### TASK TO COMPLETE
If a line below includes the string "parameter", copy it.

### PROVIDED MATERIAL
{"formula": "BiInSeTe2", "case": "sheet", "xc": "HSE", "remark": "doubtful", "E_vac − E_CBM [eV]": 4.24}
{"formula": "Li5Co9As7", "sg": "P-6", "xc": "GGA-PBE", "lattice parameter a [Å]": 9.327, "cell length c [Å]": 3.722}
{"formula": "Mn3Fe4Co", "sg": "C2/m", "case": "+2% uniaxial strain along [100]", "xc": "GGA-PBEsol", "remark": "doubtful", "maximum distance from Fe to its first-shell neighbors [Å]": 2.430, "mean transverse normal strain [%]": -0.537}
{"formula": "Ti4Si3Ge", "sg": "P2/m", "case": "(100) plane strained biaxially by -1%", "xc": "r²SCAN", "mean density of states in a window of roughly ±0.2 eV centred on EF [states/eV per atom]": 0.509, "energy difference ΔE with respect to the unstrained lattice [meV per atom]": 2.892, "⟨σ∥⟩ (tension positive) [GPa]": -2.854}
{"formula": "InGaP2", "sg": "P3m1", "case": "under +4.5% shear between [11-20] and [1-100]", "xc": "HSE06@PBE", "calculated minimum direct band gap [eV]": 1.240, "experimental value": "unstrained InGaP2 (alloy, F-43m): band gap = 1.9 eV (295 K)"}
{"formula": "CaFe2Si4O12", "sg": "C2", "xc": "HSE03", "remark": "not the ground state", "calculated energy gap [eV]": 3.60}
{"formula": "PbZnSiSe4", "sg": "I-4", "xc": "r²SCAN", "calculated minimum direct band gap [eV]": 1.690}
{"formula": "Hf3S5Te", "case": "2D sheet", "xc": "HSE06@PBE", "calculated minimum direct band gap [eV]": 2.316}
{"formula": "AuMn2CoO4", "sg": "Pmmm", "xc": "DFT-LDA", "volume [Å³ per atom]": 10.2}
{"formula": "Au3Ge", "sg": "Fm-3m", "case": "P = 15 GPa", "xc": "r²SCAN", "volume [Å³ per atom]": 16.3}
{"formula": "Hf2NiCu", "sg": "Amm2", "case": "-0.5% biaxial strain in the (001) plane", "xc": "GGA-PBE", "volume [Å³ per atom]": 16.6}
{"formula": "Ruddlesden–Popper Li2SrNb2O7", "sg": "I4/mmm", "case": "+1% strain applied along the [001] axis", "xc": "GGA-PBE", "volume [Å³ per atom]": 12.2, "experimental value": "unstrained Li2SrNb2O7 (I4/mmm): volume = 11.76 Å³/atom (diffraction)"}
{"formula": "Nb3Si", "sg": "I-4", "case": "(001) plane strained biaxially by -2.25%", "xc": "LAK", "mean density of states in a window of roughly ±0.4 eV centred on EF [states/eV per atom]": 0.622}
{"formula": "LiCr4Ni3O12", "sg": "Im-3", "xc": "PBE+U", "lattice parameter a [Å]": 7.331}
{"formula": "GeSi5", "sg": "C2/m", "case": "(100) plane strained biaxially by +3.6%", "xc": "Tersoff (force field)", "volume [Å³ per atom]": 21.4}
{"formula": "θ-Al2Cu", "sg": "I4/mcm", "xc": "EAM (force field)", "volume [Å³ per atom]": 15.8, "experimental value": "volume = 14.96 Å³/atom (diffraction)"}
{"formula": "Ca2In2O5", "sg": "Ima2", "case": "(001) plane strained biaxially by +1%", "xc": "PBE+D3", "remark": "doubtful: the differences between the cells may be largely numerical noise or rounding", "conduction-band effective mass [m0]": 0.32}
{"formula": "Pb2TiSnO6", "sg": "Pmm2", "case": "under +5.4% shear between [010] and [001]", "xc": "r²SCAN", "calculated energy gap [eV]": 2.70}
{"formula": "SrPd2As2", "sg": "P4/mmm", "xc": "DFT-LDA", "mean density of states in a window of roughly ±0.2 eV centred on EF [states/eV per atom]": 0.426}
{"formula": "Cu6Ir3Pt", "sg": "P-6m2", "case": "P = 8 GPa", "xc": "GGA-PBEsol", "mean density of states in a window of roughly ±0.2 eV centred on EF [states/eV per atom]": 0.908}
{"formula": "γ-Si3N4", "xc": "PBE+D3", "remark": "doubtful: it includes the strain energy of another functional's geometry", "structural energy difference relative to the P63/m form [meV per atom]": 113.9}
{"formula": "BaCaTi2O6", "sg": "Imm2", "xc": "GGA-PBEsol", "lowest zone-centre optic mode frequency (negative when imaginary) [cm⁻¹]": -102.4}
{"formula": "PbO", "sg": "Cmce", "xc": "rev-vdW-DF2", "E_form [eV per atom]": -1.22, "experimental value": "PbO (α, red, tetragonal, P4/nmm): formation enthalpy = -218.99 kJ/mol, or -1.1348 eV/atom (298.15 K)"}
{"formula": "As2Se3", "case": "sheet, on the lattice of Sb2Se3", "xc": "HSE06@PBE", "E_vac − E_CBM [eV]": 5.02}
{"formula": "Al4Sb3As", "sg": "P-43m", "xc": "SevenNet-0 (machine-learned potential)", "lowest zone-centre optic mode frequency (negative when imaginary) [cm⁻¹]": 74.40}
{"formula": "GeSi3O8", "sg": "Pmmm", "xc": "GGA-PBEsol", "volume [Å³ per atom]": 8.3}
{"formula": "Mg4As2O9", "sg": "P-3", "case": "P = 4 GPa", "xc": "HSE03", "calculated energy gap [eV]": 2.90}
{"formula": "Fe", "sg": "I4/mmm", "case": "(100) plane strained biaxially by -3%", "xc": "GGA-PBE", "volume [Å³ per atom]": 10.2, "experimental value": "unstrained Fe (Im-3m): volume = 11.78 Å³/atom (298 K, diffraction)"}
{"formula": "Bi3SbTe6", "case": "sheet", "xc": "GGA-PBEsol", "calculated minimum direct band gap [eV]": 1.110}
{"formula": "ZrTi2SnS8", "sg": "C2/m", "case": "+1.5% uniaxial strain along [100]", "xc": "PBE+D3(BJ)", "volume [Å³ per atom]": 20.5}
{"formula": "Bi2SeS2", "case": "2D sheet", "xc": "GGA-PBE", "E_vac − E_CBM [eV]": 3.83}
{"formula": "InGaS2", "sg": "P6_3mc", "xc": "r2SCAN+rVV10", "lowest zone-centre optic mode frequency (negative when imaginary) [cm⁻¹]": 21.56}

### SOLUTION TO THIS PROBLEM
{"formula": "Li5Co9As7", "sg": "P-6", "xc": "GGA-PBE", "lattice parameter a [Å]": 9.327, "cell length c [Å]": 3.722}
{"formula": "LiCr4Ni3O12", "sg": "Im-3", "xc": "PBE+U", "lattice parameter a [Å]": 7.331}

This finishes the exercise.